Over time, we have come to look forward to seeing new work by Halim Al-Karim.  In his current work, the evanescent quality of his images works well to evoke a nostalgic feeling of former times as well as the nature of personal memories.  Amazing to see was a large collodion print, a technically difficult feat to pull off.


A dreamlike quality continued in Christine Buchsbaum’s work.  Her staged images had an eerie feeling that leave the viewer uncertain about the story line.  Her photographs also combined both peaceful and uneasy aspects.



Taking inspiration from the Chinese legend of The Monkey King, Chi Peng’s wild imagination gave us nude male winged bodies flying over a wide landscape with a carousel in the distance in June 19, 1981.    The Monkey King somehow overlaid the notion of the legendary character with that of the well-known film personality.

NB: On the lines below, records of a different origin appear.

r²SCAN predicts that Cd2 Np1 O6 Pd1 (#12) has an electron density of states mass of 2.5 m_e, an effective density of conduction states at 300 K of 1e+20 per cm³, a distance to the next conduction band of its spin of 0.70 eV, a distance to the conduction bottom of the other spin of 0.15 eV, a hole mass of 2.9 m_e and a hole density of states mass of 4.6 m_e.
r2SCAN+rVV10 gives K2 Mg1 P2 Yb1 (#115) an electron density of states mass of 0.52 m_e, an effective density of conduction states at 300 K of 9.5e+18 per cm³, a distance to the next conduction band of 0.00 eV and a distance to the next valence band of 0.00 eV.
r²SCAN predicts that Dy4B6O15 (C2/c) has an electron density of states mass of 2.9 m_e, an effective density of conduction states at 300 K of 1.2e+20 per cm³, a distance to the next conduction band of 0.00 eV, a hole mass of 6.5 m_e, a hole density of states mass of 5.5 m_e and an effective density of valence states at 300 K of 3.2e+20 per cm³.
r²SCAN gives Cd1 O1 Pr1 Sb1 (#129) an electron density of states mass of 2.5 m_e, an effective density of conduction states at 300 K of 1e+20 per cm³, a distance to the next conduction band of 0.00 eV, a hole mass of 0.38 m_e, a hole density of states mass of 2.5 m_e and an effective density of valence states at 300 K of 9.7e+19 per cm³.
r2SCAN+rVV10 predicts that C<sub>18</sub>H<sub>20</sub>N<sub>2</sub>NiO<sub>4</sub> (#2) has an electron density of states mass of 16 m_e, an effective density of conduction states at 300 K of 1.5e+21 per cm³, a distance to the next conduction band of 0.31 eV, a hole mass of 4.8 m_e, a hole density of states mass of 7.2 m_e and an effective density of valence states at 300 K of 4.8e+20 per cm³.
r2SCAN+U predicts that FePO<sub>4</sub>·2H<sub>2</sub>O (#14) has an electron density of states mass of 14 m_e, an effective density of conduction states at 300 K of 1.4e+21 per cm³, a distance to the next conduction band of its spin of 0.01 eV, a hole mass of 5.5 m_e, a hole density of states mass of 5.5 m_e and an effective density of valence states at 300 K of 3.2e+20 per cm³.
r2SCAN+U gives Br6 Ga1 Rb1 U1 (#163) an electron density of states mass of 15 m_e, an effective density of conduction states at 300 K of 1.5e+21 per cm³, a distance to the next conduction band of its spin of 0.00 eV, a distance to the conduction bottom of the other spin of 0.99 eV, a hole mass of 5.2 m_e and a hole density of states mass of 4.1 m_e.
r2SCAN+rVV10 gives Cs2 Pu1 Se4 Y1 (#10) an electron density of states mass of 6.8 m_e, an effective density of conduction states at 300 K of 4.4e+20 per cm³, a distance to the next conduction band of its spin of 0.14 eV, a distance to the conduction bottom of the other spin of 0.60 eV, a hole mass of 0.74 m_e and a hole density of states mass of 0.69 m_e.
r²SCAN gives NdAuO3 (Pbcm) an electron density of states mass of 8.3 m_e, an effective density of conduction states at 300 K of 6e+20 per cm³, a distance to the next conduction band of 0.00 eV, a hole mass of 1.7 m_e, a hole density of states mass of 3.6 m_e and an effective density of valence states at 300 K of 1.7e+20 per cm³.
r2SCAN+rVV10 predicts that Bi1 K3 Se3 (#198) has an electron density of states mass of 7.0 m_e, an effective density of conduction states at 300 K of 4.6e+20 per cm³, a distance to the next conduction band of 0.00 eV, a hole mass of 7.5 m_e, a hole density of states mass of 13 m_e and an effective density of valence states at 300 K of 1.2e+21 per cm³.
r²SCAN predicts that BaYbSi4N7 (P63mc) has an electron density of states mass of 5.6 m_e, an effective density of conduction states at 300 K of 3.3e+20 per cm³, a distance to the next conduction band of its spin of 0.00 eV, a distance to the conduction bottom of the other spin of 3.12 eV, a hole mass of 2.1 m_e and a hole density of states mass of 4.4 m_e.
r²SCAN predicts that Al1 O3 Y1 (#63) has an electron density of states mass of 0.45 m_e, an effective density of conduction states at 300 K of 7.5e+18 per cm³, a distance to the next conduction band of 1.31 eV, a hole mass of 1.4 m_e, a hole density of states mass of 1.4 m_e and an effective density of valence states at 300 K of 4.1e+19 per cm³.
r2SCAN+U gives F3 K1 Mn1 (#140) an electron density of states mass of 0.52 m_e, an effective density of conduction states at 300 K of 9.5e+18 per cm³, a distance to the next conduction band of its spin of 1.51 eV, a hole mass of 11 m_e, a hole density of states mass of 28 m_e and an effective density of valence states at 300 K of 3.7e+21 per cm³.
r2SCAN+rVV10 gives As4 Ba3 Sn2 (#15) an electron density of states mass of 0.78 m_e, an effective density of conduction states at 300 K of 1.7e+19 per cm³, a distance to the next conduction band of 0.57 eV, a hole mass of 1.1 m_e, a hole density of states mass of 2.0 m_e and an effective density of valence states at 300 K of 7.1e+19 per cm³.
r²SCAN predicts that F5 N1 Sr4 (#71) has an electron density of states mass of 0.48 m_e, an effective density of conduction states at 300 K of 8.5e+18 per cm³, a distance to the next conduction band of 1.07 eV, a hole mass of 5.7 m_e, a hole density of states mass of 10 m_e and an effective density of valence states at 300 K of 8.3e+20 per cm³.
r2SCAN+U predicts that MgCrP2O7 (P-1) has an electron density of states mass of 5.8 m_e, an effective density of conduction states at 300 K of 3.5e+20 per cm³, a distance to the next conduction band of its spin of 0.23 eV, a distance to the conduction bottom of the other spin of 1.25 eV, a hole mass of 14 m_e and a hole density of states mass of 14 m_e.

David Zimmer showed three works from Finch studies, pieces using sound, motion and a constructed environment.  Birdsong could be heard through the galleries.  Each bird flitted and hopped engagingly in its own niche.

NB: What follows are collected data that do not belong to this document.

Simulation summary

Calculations on a neutral Ge vacancy in SrRh2SiGe in I4mm (25-atom cell, from the pure elements) with AM05 (remark: doubtful: it includes the strain energy of another functional's geometry) yield an E_form of 3.1 eV.
With PBEsol, we obtain for a Mo_Cr[0] center in CrMo₃ in Pm-3n (32-site supercell, μ_Mo at the Mo-rich limit) an E_form of 0.5 eV.
Calculations on a Va_Mg[0] center (site 3 of 3) in VMg₅O₆ in C2/m (36-atom supercell, elemental reference states) with PBEsol yield an E_form of 1.3 eV.
With r2SCAN+D3(BJ)-ATM, we obtain for a Liᵢ[0] center in ZrGeSiN₄ in I2₁2₁2₁ (28-atom supercell, elemental reference states) an E_form of 2.0 eV.
Calculations on a Pd_Mo[0] center in Pd₅Mo in Cmmm (36-site supercell, μ_Mo at the Mo-rich limit) with PBEsol yield an E_form of 0.0 eV.
With HSE06, we obtain for a Hᵢ[0] center in Ga₈Co₄Y in I4/mmm (26-atom supercell, elemental reference states) (remark: doubtful: it includes the strain energy of another functional's geometry) an E_form of 0.0 eV.
Calculations on a Si_Ge[0] center (site 5 of 7) in Ge₇Si₄C in Cm (36-atom supercell, elemental reference states) with HSE06 (remark: doubtful: it includes the strain energy of another functional's geometry) yield an E_form of -0.1 eV.
With PBEsol+D3, we obtain for a Sb_As[0] center (site 3 of 4) in AlGa₂As₂Sb in Pm (24-atom supercell, elemental reference states) (remark: doubtful: it includes the strain energy of another functional's geometry) an E_form of 0.4 eV.
Calculations on a v_Ni[0] center (7-fold site) in Ni₃ZrGe₂ in P6₃/mmc (36-atom supercell, elemental reference states) with PBEsol yield an E_form of 0.9 eV.
With HSE06+D3(BJ), we obtain for a v_Pt[0] center in Pt₂IrS₆ in C2/m (27-atom supercell, elemental reference states) (remark: doubtful: it includes the strain energy of another functional's geometry) an E_form of 3.6 eV.
With vdW-DF3-opt2, we obtain for an As_In[0] center (site 3 of 4) in AlIn₄P₂As₃ in Imm2 (30-atom supercell, elemental reference states) (remark: doubtful: it includes the strain energy of another functional's geometry) an E_form of 1.7 eV.
Calculations on a v_C[0] center (site 1 of 2) in Ti₅C₄O in R-3m (40-atom supercell, elemental reference states) with r2SCAN yield an E_form of 1.8 eV.
With HSE06, we obtain for a Nᵢ[0] center in Al₈Rh₂Ir in P1 (33-atom supercell, elemental reference states) (remark: doubtful: it includes the strain energy of another functional's geometry) an E_form of 0.0 eV.
With r2SCAN, we obtain for a Hf_Fe[0] center in InFe₂Hf₃ in P4/mmm (24-atom supercell, elemental reference states) (remark: doubtful: it includes the strain energy of another functional's geometry) an E_form of 2.8 eV.
With PBEsol, we obtain for a v_Ca[0] center in ZnCaSi in P6₃/mmc (54-atom supercell, elemental reference states) (remark: doubtful) an E_form of 3.2 eV.
Calculations on a Hᵢ[0] center in Ag₇Pd₂Ca₃ in C2/m (36-atom supercell, elemental reference states) with PBEsol yield an E_form of -0.2 eV.
With PET-MAD-S 1.6 (machine-learned potential), we obtain for a neutral C-on-N antisite in Nb2CN in P-6m2 (32-atom cell, from the pure elements) an E_form of 1.6 eV.
Calculations on a v_Rb[0] center in OsRb₂F₂Cl₄ in C2/m (36-atom supercell, elemental reference states) with SevenNet-l3i5 (machine-learned potential) yield an E_form of 3.4 eV.
Calculations on a Ti_Te[0] center (next to 3 Hf) in a sheet of TiHf₂Se₂Te₄ (27-atom supercell, elemental reference states) with r2SCAN yield an E_form of 3.7 eV.
Calculations on an Y_Zn[0] center in ZnSc₂Y in P4/mmm (32-atom supercell, elemental reference states) with LDA (remark: doubtful: it includes the strain energy of another functional's geometry) yield an E_form of 1.2 eV.
Calculations on a Pd_Sn[0] center in SnCuPd₂ in P4/mmm (32-atom supercell, elemental reference states) with PBEsol yield an E_form of 0.5 eV.
With LDA, we obtain for a Lu_K[0] center in LuKO₂ in R-3m (28-atom supercell, elemental reference states) (remark: doubtful: it includes the strain energy of another functional's geometry) an E_form of 2.4 eV.
With optB88-vdW, we obtain for a v_Ni[0] center in InNiZrSe₃ in Cmcm (36-atom supercell, elemental reference states) (remark: doubtful: it includes the strain energy of another functional's geometry) an E_form of 0.2 eV.
Calculations on a Eu_Zn[0] center (5-fold site) in Sn₂Zn₂Eu in P4/nmm (30-atom supercell, elemental reference states) with PET-OMat-S (machine-learned potential) yield an E_form of 1.2 eV.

Placed in a kind of paradise, Ruud van Empel’s image, collaged from hundreds of his own digital photographs, creates it’s own story  Dawn reminded me in some ways of an Henri Rousseau painting.


Kahn + Selesnick are also repeat artists at Robischon and always engage with their very mysterious compositions.  Like stills from a movie, their current work depicts scenes from a fiction about a traveling cabaret group composed of a strange variety of creatures.